For months, Vaughan was under the impression that Easy Street Record’s expansion into Corner Pocket bar, which closed last year after a drug bust, was practically a done deal. His hopes were to move all the in-store, all-ages shows to the downstairs space and then expand Easy Street’s in-house food service upstairs.

According to what he told West Seattle Blog, Vaughan said “It had been discussed over the years with the building owners, the Yen family, that if the Corner Pocket was ever to be made available, Easy Street was the first choice as a successor.”

He even “had the keys and the lease,” and sent a check to the owners, but it was never cashed. Now, it appears as though a deal has been made for another local bar to take the space, though nothing has been confirmed.

Luckily, the building that houses Easy Street Records, the Hamm building, was given landmark historical status in January—so it can’t be torn down by a developer (or at least, the façade can’t).
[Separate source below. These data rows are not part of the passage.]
Estimates, from a fitted model

For each compound: ML-estimated enthalpy of formation from the elements [eV/atom]; ML-estimated bulk modulus B [GPa]; ML-estimated highest optical phonon frequency [meV]; ML-estimated volume per atom [Å³ per atom]; ML-estimated thermal conductivity κ [W/(m K)]
TiAgCNO3: -1.5 61 210 12.6 1.39
CsZnF₃ (Pnma): -2.9 37.6 56 17.5 1.63
MoCa5O8: -3.0 109 91 13.2 2.84
GdAg₅: -0.16 85 23 19.6 35.6
La₂O₂Tl₂ (C2/m): -2.2 55 48 24 9.1
MgSi2Cu: -0.12 88 50 16.0 30.7
K₂Cd₃: -0.12 15.5 18 33 13.5
Mn₁.₀₁₇Cr₀.₁₁₃Sb: -0.22 42.6 29 21 6.6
# Output of a DFT surrogate for known or invented materials

Crystal & Symmetry & Case & Method & Remark & Result \\
\hline
Ca2Ge2Sb7Te6As & I-42d & - & ML-r²SCAN & - & electron band mass 0.20 m_0 \\
In0.8Ga0.2O1.5 on an InGaSb2 substrate & - & - & ML-r²SCAN with hybrid band edges & a learned potential made the glass; this method failed a lab check & ΔE_c (insulator relative to the semiconductor) -0.1 eV \\
Rh4MoGa6Y4 & P-1 & - & ML-r²SCAN & - & intraband plasma frequency 2.5 eV \\
ScSi2B3P6 & P-1 & temperature: 300 & ML-r²SCAN+rVV10 & - & isotropic average of the lattice thermal conductivity tensor at 300 K without isotopic disorder (phonon Boltzmann equation, r2SCAN meta-GGA) 24 W/m·K \\
Cd4Cs5As2Te2Br3 & P4/mmm & - & ML-r²SCAN+rVV10 & - & incompressibility 22 GPa \\
Co3MoTa3 & Cmmm & - & ML-r²SCAN & - & r2SCAN plasma frequency 2.9 eV \\
NaTcO4 (sodium pertechnetate) & P-3m1 & (0001) face & an ML model of the study of adsorption in HSE06+D4 (starting from r²SCAN's structures) & - & HSE06+D4 adsorption energy of sulfur 1.8 eV \\
La2O3 (lanthanum oxide) & C2/m & temperature: 300 & ML-r²SCAN & - & isotropic average of the lattice thermal conductivity tensor at 300 K without isotopic disorder (phonon Boltzmann equation, r2SCAN meta-GGA) 2.4 W/m·K \\
Rb3GeS3 & C2/m & Ge-on-Rb antisite, in the growth regime where the defect forms most readily & ML-r²SCAN with HSE06 band edges & further charges may be stable & defect formation energy with E_F halfway between the VBM and CBM 1.4 eV \\
CrMn3Ti14Sb8 & Pmna & - & ML-r²SCAN & - & heat of formation -0.5 eV atom⁻¹ \\
Zr3Au in contact with ZnO(000-1) & - & - & ML-r²SCAN with HSE06 band edges & this method failed a lab check & Schottky barrier height for electrons -0.1 eV \\
CaSr2P4 & Fdd2 & calcium–strontium anti-site defect pair, charge: 0 & ML-r²SCAN+rVV10 & - & defect formation energy E_form of a closely spaced antisite pair 0.1 eV \\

Output of a DFT surrogate for real and hypothetical materials (not calculations).

When double perovskite Sr2ScNbO6 (P2_1/c) is calculated with ML-DD-r²SCANH with spin-orbit coupling, the predicted energy gap is 5.51 eV.

When the Au3In/4H-SiC (000-1) metal-semiconductor junction is calculated with ML-r²SCAN, the interfacial energy is 1.47 J m⁻².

Pm-3m TbMg(110) on F-43m SiGe(110) / ML-r2SCAN+rVV10 with HSE06 band edges (remark: this method failed a lab check; 4f levels left out) / n-type barrier height: 0.62 eV
Ga$_{0.28}$As$_{0.05}$Te$_{0.55}$S$_{0.12}$ glass / ML-r2SCAN+D3 (remark: a learned potential made the glass) / energy of formation: -0.21 eV atom⁻¹
Rb2HfO3 [Cmcm], (100) surface / ML-r2SCAN+rVV10 / E$_{vac}$ − E$_{VBM}$: 3.55 eV
Mg3ZnN3 [Cmcm], (001) surface / ML-r²SCAN / work function Φ: 4.19 eV
1L-GeS/ZrC(100) / ML-r2SCAN+rVV10 / work per unit area to rigidly separate the interface: 1.03 J m⁻²
amorphous La0.6Sc0.4O1.5 on GaN / ML-r2SCAN with hybrid band edges (remark: a learned potential made the glass; this method failed a lab check) / conduction band offset (CBO, the insulator relative to the semiconductor): 1.73 eV
Al$_{0.8125}$Ga$_{0.1875}$Sb/GaAs$_{0.5}$Sb$_{0.5}$ heterostructure, strained to InP (001) / ML-HSE06 + spin-orbit coupling (remark: this method failed a lab check) / VBO (first layer relative to the second layer): 0.11 eV
Os4Sb9As3 [R3] / ML-r²SCAN / bulk modulus K: 119 GPa
InC$_2$ [Immm, #71] / ML-r²SCAN / electron-phonon resistivity at 300 K: 9.1 μΩ·cm
Ca$_2$As$_5$Ge$_3$ [P4mm, #99] / ML-r2SCAN+rVV10 / bulk modulus K: 56 GPa
CaBrBi [P6$_3$mc, #186], $\mathrm{Br_{Ca}}$ / ML-r2SCAN+rVV10 with HSE06 band edges (remark: further charges may be stable) / (0/1-) level relative to the valence band maximum: 0.07 eV
bcc Na(110)/Heusler Co$_2$MnSn(111) interface / ML-r2SCAN+rVV10 (remark: this method failed a lab check) / interface separation energy: 1.51 J m⁻²
trigonal MgCl$_2$(0001)/cubic ZnSe(111)A stack / ML-r2SCAN+rVV10 with HSE06 band edges / VBO (film relative to the substrate): -3.87 eV
CrGeTeO8 [C2221], Te on Ge's site / an ML model of the study of a defect (r2SCAN, against HSE06's band edges) (remark: further charges may be stable) / defect formation energy E$_f$ (E$_F$ at midgap, most favorable chemical potentials): 0.61 eV
AgInGeTe$_4$ [I$\bar{4}$, #82], $\mathrm{P_{Ge}}$ / ML-HSE06 (remark: further charges may be stable) / (1+/0) level relative to the valence band maximum: 0.88 eV
Sr4Sc6Mn5Si4Ge6 [P4/nmm], (111) surface / ML-r²SCAN / work function Φ: 3.41 eV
Q: What does ML-DFT (r2SCAN) give for rhombohedral Bi₆SeO₁₂ [R3̄, no. 148]?
A: The m_pol (holes) is 3.07 m_0.

Task: estimate the ML-r²SCAN+rVV10 and r²SCAN result for monoclinic AuMgTe [P2₁/c, no. 14].
Answer: m_pol (holes) 0.358 m_0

Tom Jenkins, a former manager at Corner Pocket, says he believes it was that very landmark designation that caused the owners and the building’s manager, Mike Trifolio (known around the neighborhood as ‘Jersey Mike’), to hold a grudge against the record store.

“It was pretty much common knowledge that Jersey Mike wasn’t going to do any favors for Easy Street after the designation happened. Easy Street got blamed for just being on the corner, for just being Easy Street,” he told Westside Seattle.

But, sadly, for whatever reasons, the Yen family and the building’s manager, Mike Trifolio, don’t seem to realize the value of having a world-famous record store in their building.

Vaughan says he is “mulling” over what possible recourse he may have in this situation.